Lisa Spiro (@lisasprio) has written a review for the Chronical of Higher Education, of the recent De Lange Conference, "The Future of the Research University in a Golden Age" at Rice University.
At the conference, John Seely Brown (JSB) and HASTAC's own Cathy Davidson spoke about the need for reconceiving education:
"Cathy Davidson and John Seely Brown (JSB) articulated learning frameworks for the fluid, dynamic Digital Age rather than the Industrial Age. Davidson explained that many of the practices we associate with education, including multiple choice tests and attention to task, were designed to serve the needs of the Industrial Age for standardization and a regulated labor force. In contrast, the Digital Age calls for mash-ups, customization, multi-tasking, data mining, and collaboration by difference. Davidson suggested that we should ensure that kids know how to code (and thus understand how technical systems work), enable students to take control of their own learning (such as by helping to design the syllabus and to lead the class), and devise more nuanced, flexible, peer-driven assessments.

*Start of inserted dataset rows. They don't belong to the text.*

Estimates, from a fitted model

Columns: ML-estimated Debye temperature [kelvins]; ML-estimated heat conductivity [W/(m K)]; ML-estimated bulk modulus B [GPa]; ML-estimated volume per atom [Å³/atom]; ML-estimated formation enthalpy per atom [eV/atom]
Pr-Ga-Rh compound PrGa₂Rh₃ | 384 22 152 17.01 -0.80
Si₃PtO₈ | 459 9 63 12.27 -2.41
DySe (dysprosium monoselenide) | 217 21 84 23.2 -2.08
PdBr | 158 8 32.1 22.7 -0.36
chromium molybdenum boride Cr₀.₅₆Mo₀.₄₄B₂ | 826 36 256 8.13 -0.40
Ca-V-Ni compound CaV₉Ni₂ | 401 11 151 14.51 -0.06
WO₂.₇₉F₀.₂₁ (Pm-3m) | 382 5.2 142 13.54 -2.22
calcium strontium nickel phosphide Ca₀.₀₉Sr₀.₉₁Ni₃P | 316 16 106 15.10 -0.61
Be-Co compound Be₀.₆₉Co₀.₃₁ | 740 53 159 8.49 -0.27
H₄Rh | 384 20 63 6.96 0.08
calcium aluminum nitride Ca₂Al₃N | 488 16 72 19.07 -0.60
Ta-Ti compound TaTi₂ | 196 13 124 17.63 -0.02
Ta-Pt compound Ta₀.₆Pt₁.₄ | 278 15 256 15.75 -0.71
Zn₀.₅₅Ga₀.₄₅P₀.₉S₀.₁ | 389 6.7 81 19.45 -0.49
BaSnGe | 223 3.1 37.3 31.2 -0.59
Ca-Y-Pt-Mg compound Ca₀.₉Y₀.₁PtMg | 242 37 70 21.8 -0.78
GaSiPd₅ | 331 37 170 14.54 -0.61
Zn4O | 265 15 75 14.68 -0.51
Hf-Pt-Al compound HfPt₂Al | 231 17 201 16.39 -1.14
NdAlGe₂Se₅S₂ | 224 0.68 36.2 25.1 -0.98
niobium oxide Nb₃O₂ | 479 26 241 13.31 -1.75
Pd₅SbP | 225 17 156 15.53 -0.52
VGe2Pd | 341 9 141 15.03 -0.34
SmCoIn5 | 248 45 74 22.3 -0.33
rubidium indium aluminum sulfide RbIn₂Al₃S₈ | 245 1.1 28.1 24.7 -1.21
Ge0.86Cu0.14 | 312 23 73 19.43 0.05
europium silver selenide Eu₃Ag₂Se₂ | 183 1.0 43.0 27.6 -1.32
K-Sr-Bi compound KSrBi | 169 1.3 23.6 40.6 -0.81
tungsten magnesium carbide W₂MgC | 355 26 220 13.29 -0.08
EuGe₂Ga₉ (P6/mmm) | 243 12 60 19.70 -0.25
Cr-Fe compound Cr₀.₉₃Fe₀.₀₇ | 605 17 177 11.95 0.09
Mg₆As₇Pd₁₆ | 211 10 121 15.75 -0.62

ML-DFT (r2SCAN) predicts that CuPbSe (P2/m, #10) has a cohesive energy per atom of 3.29 eV/atom.

ML-hybrid DFT (HSE06) predicts that Cu$_{2}$NiO$_{3}$ (Pmmn, #59) has an index of refraction of 2.35.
{"compound": "Ni3Sn4 in contact with diamond (111)", "method": "ML-r²SCAN", "interfacial energy σ [J/m²]": 3.67}
{"compound": "RuO2 (110)/monolayer MoSe2 contact", "method": "ML-r²SCAN+rVV10", "unrelaxed interfacial cleavage energy [J/m²]": 0.42}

Asking “are we preparing students for the interdisciplinary approach necessary to solving grand challenges?,” JSB advocated for entrepreneurial, playful approaches to learning. He celebrated the creative problem-solving represented by design practices, which bring together thinking and doing (“head and hand”), provide an environment where it is OK to fail, and engage in peer and collective critiquing to promote new perspectives. Likewise, Vest (who was president of MIT when it launched the Open Course Ware initiative) suggested that universities can help to solve grand challenges by bringing together bits and brains, providing open access to data and enabling people to learn and solve problems."